An important consideration is that the labor laws and regulations deal specifically with the labor succession issues (articles 10 and 448) of the Consolidation of Labor Laws, and therefore hold the successor (buyer of the whole or part of the bankrupt’s assets) liable for the labor debt assumed by the predecessor company. Therefore, it is possible to say that these specific laws and regulations may render unfeasible the reform intended with the new Bankruptcy Law, because it will be up to the Labor Courts to judge the matter.

The above-mentioned benefits are inapplicable where the buyer is: a partner of the bankrupt or company controlled by the bankrupt; direct or indirect family up to forth degree, whether consanguineous or the like, of the bankrupt or of partner of the bankrupt; or identified as agent for the bankrupt with a view to defraud the succession.

10. On the repayment of creditors

Once reimbursements are made, the credits not includable the composition with creditors3 are paid and the general list of creditors is finished, the proceeds of the realization of assets will be used to repay creditors.

### EXERCISE AIM
Which two articles of the Consolidation of Labor Laws does the text on the new Bankruptcy Law cite in connection with labor succession issues?

### MATERIAL PROVIDED
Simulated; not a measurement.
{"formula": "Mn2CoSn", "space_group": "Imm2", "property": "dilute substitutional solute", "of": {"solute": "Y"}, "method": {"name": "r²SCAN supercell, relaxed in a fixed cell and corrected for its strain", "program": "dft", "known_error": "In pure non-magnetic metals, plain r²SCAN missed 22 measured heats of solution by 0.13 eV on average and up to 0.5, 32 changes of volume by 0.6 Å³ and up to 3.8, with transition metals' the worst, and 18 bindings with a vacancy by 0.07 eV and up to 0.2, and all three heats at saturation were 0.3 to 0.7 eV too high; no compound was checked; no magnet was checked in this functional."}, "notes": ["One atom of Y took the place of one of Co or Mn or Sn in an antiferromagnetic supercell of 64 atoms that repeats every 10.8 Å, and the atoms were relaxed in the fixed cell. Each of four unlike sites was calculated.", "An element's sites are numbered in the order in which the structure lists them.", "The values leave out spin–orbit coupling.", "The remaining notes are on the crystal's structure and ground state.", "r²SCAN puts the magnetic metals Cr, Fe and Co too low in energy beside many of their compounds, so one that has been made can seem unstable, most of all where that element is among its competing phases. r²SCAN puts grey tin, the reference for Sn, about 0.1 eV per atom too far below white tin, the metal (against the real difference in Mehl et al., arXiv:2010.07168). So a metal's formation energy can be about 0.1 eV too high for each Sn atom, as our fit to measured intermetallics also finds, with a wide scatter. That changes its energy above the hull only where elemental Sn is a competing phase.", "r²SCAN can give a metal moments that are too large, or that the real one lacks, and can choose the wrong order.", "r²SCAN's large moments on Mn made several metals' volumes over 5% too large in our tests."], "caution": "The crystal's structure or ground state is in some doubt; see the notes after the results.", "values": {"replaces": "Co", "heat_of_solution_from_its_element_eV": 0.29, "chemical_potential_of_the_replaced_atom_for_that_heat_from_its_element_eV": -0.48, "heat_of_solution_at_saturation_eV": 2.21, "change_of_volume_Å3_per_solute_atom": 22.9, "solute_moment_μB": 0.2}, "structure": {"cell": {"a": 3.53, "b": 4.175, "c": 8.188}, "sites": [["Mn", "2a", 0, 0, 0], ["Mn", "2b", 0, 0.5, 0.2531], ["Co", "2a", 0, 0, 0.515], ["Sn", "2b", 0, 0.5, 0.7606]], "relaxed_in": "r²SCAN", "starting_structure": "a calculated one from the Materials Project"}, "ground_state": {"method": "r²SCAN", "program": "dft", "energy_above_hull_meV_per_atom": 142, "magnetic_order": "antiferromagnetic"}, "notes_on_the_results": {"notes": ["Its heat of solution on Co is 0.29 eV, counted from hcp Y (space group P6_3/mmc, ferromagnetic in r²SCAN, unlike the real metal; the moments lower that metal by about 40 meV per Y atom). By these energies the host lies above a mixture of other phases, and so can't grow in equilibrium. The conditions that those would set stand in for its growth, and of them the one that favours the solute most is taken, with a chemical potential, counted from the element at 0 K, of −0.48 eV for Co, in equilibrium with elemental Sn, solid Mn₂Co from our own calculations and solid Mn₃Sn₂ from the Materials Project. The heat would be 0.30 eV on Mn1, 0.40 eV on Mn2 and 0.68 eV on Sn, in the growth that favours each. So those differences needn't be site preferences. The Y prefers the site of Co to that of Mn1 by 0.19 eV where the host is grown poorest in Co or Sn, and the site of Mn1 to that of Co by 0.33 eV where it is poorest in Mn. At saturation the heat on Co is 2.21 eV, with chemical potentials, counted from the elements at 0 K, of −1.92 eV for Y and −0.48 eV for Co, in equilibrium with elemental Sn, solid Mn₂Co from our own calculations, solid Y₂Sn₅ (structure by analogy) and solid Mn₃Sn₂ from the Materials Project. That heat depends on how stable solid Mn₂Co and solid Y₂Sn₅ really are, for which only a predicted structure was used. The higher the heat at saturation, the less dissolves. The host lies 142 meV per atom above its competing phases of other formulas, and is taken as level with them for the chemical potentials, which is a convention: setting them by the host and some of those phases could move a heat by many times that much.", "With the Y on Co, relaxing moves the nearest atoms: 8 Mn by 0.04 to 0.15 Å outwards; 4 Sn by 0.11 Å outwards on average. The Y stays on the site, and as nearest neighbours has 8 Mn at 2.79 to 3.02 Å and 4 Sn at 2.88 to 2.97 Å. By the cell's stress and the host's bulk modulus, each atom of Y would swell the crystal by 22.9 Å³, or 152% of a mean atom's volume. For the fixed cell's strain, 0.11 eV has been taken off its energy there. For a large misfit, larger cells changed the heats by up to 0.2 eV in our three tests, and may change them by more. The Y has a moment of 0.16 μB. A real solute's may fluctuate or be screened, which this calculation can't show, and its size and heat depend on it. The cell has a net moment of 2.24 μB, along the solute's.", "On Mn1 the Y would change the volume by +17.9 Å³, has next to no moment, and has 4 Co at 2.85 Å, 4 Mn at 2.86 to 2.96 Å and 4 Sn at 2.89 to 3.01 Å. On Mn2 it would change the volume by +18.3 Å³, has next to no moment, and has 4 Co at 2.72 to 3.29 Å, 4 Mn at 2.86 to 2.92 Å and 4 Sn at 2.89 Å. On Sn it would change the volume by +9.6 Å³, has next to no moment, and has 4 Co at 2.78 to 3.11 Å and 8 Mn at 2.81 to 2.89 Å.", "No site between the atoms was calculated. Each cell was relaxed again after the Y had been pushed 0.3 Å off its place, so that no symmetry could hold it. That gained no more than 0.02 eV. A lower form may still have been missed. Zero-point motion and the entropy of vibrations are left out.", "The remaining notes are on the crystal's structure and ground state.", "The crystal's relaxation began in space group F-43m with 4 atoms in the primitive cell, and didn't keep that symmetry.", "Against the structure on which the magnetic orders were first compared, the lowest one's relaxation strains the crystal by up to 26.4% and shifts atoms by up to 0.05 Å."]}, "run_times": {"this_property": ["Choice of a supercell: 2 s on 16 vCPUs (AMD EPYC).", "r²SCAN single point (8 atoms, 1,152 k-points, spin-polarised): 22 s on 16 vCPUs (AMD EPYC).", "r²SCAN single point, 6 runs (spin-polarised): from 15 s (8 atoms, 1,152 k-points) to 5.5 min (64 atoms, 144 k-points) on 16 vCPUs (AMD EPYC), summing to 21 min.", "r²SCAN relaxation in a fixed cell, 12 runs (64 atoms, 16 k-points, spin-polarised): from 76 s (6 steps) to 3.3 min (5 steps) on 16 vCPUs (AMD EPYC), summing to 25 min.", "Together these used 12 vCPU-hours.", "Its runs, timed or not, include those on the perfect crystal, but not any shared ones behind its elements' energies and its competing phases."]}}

...

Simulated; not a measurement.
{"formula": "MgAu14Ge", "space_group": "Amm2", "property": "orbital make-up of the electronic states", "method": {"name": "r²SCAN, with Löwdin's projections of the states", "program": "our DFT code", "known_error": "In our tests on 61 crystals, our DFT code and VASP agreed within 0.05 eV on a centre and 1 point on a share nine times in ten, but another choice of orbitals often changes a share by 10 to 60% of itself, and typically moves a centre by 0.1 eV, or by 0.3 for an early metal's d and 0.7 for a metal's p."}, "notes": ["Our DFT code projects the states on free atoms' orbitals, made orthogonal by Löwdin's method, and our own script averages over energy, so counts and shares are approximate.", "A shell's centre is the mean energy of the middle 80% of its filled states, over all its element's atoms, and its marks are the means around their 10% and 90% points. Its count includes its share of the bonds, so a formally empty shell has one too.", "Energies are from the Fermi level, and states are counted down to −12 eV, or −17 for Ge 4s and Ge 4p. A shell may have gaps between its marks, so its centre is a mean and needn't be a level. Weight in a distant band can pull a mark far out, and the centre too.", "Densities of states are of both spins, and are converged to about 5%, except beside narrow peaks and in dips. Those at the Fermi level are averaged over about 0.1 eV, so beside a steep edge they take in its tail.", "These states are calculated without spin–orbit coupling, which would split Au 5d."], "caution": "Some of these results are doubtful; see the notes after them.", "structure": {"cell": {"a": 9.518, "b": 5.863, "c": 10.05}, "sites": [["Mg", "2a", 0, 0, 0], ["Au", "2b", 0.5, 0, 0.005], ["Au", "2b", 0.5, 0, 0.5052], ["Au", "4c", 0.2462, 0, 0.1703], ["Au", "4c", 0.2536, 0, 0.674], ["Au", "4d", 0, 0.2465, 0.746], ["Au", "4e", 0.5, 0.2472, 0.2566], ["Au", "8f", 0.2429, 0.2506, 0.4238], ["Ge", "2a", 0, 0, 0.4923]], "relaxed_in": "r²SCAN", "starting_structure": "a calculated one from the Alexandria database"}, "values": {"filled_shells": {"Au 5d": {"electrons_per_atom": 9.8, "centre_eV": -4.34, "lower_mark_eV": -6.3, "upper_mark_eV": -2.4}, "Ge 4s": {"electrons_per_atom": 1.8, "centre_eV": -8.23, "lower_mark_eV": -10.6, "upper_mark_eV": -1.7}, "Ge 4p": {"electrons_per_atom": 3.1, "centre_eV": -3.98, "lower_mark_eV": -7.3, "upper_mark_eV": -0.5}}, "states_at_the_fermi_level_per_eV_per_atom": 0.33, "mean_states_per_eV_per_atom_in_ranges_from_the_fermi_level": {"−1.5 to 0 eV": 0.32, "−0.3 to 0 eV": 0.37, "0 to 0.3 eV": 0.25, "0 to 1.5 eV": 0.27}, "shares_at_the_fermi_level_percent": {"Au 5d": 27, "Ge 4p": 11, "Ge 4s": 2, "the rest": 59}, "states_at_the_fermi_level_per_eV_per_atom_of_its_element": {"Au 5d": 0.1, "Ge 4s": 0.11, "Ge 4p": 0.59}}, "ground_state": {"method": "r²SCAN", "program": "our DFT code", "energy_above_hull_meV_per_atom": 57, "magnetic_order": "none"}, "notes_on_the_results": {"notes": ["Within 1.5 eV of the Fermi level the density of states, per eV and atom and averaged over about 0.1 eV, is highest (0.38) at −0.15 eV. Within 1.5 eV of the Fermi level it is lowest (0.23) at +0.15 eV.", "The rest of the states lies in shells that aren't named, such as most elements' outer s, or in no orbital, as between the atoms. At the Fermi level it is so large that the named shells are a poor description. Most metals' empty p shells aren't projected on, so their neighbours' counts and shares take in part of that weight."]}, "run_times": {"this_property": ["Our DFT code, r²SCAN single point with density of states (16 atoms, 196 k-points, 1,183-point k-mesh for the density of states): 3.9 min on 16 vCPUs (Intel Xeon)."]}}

### FINISHED EXERCISE
Articles 10 and 448.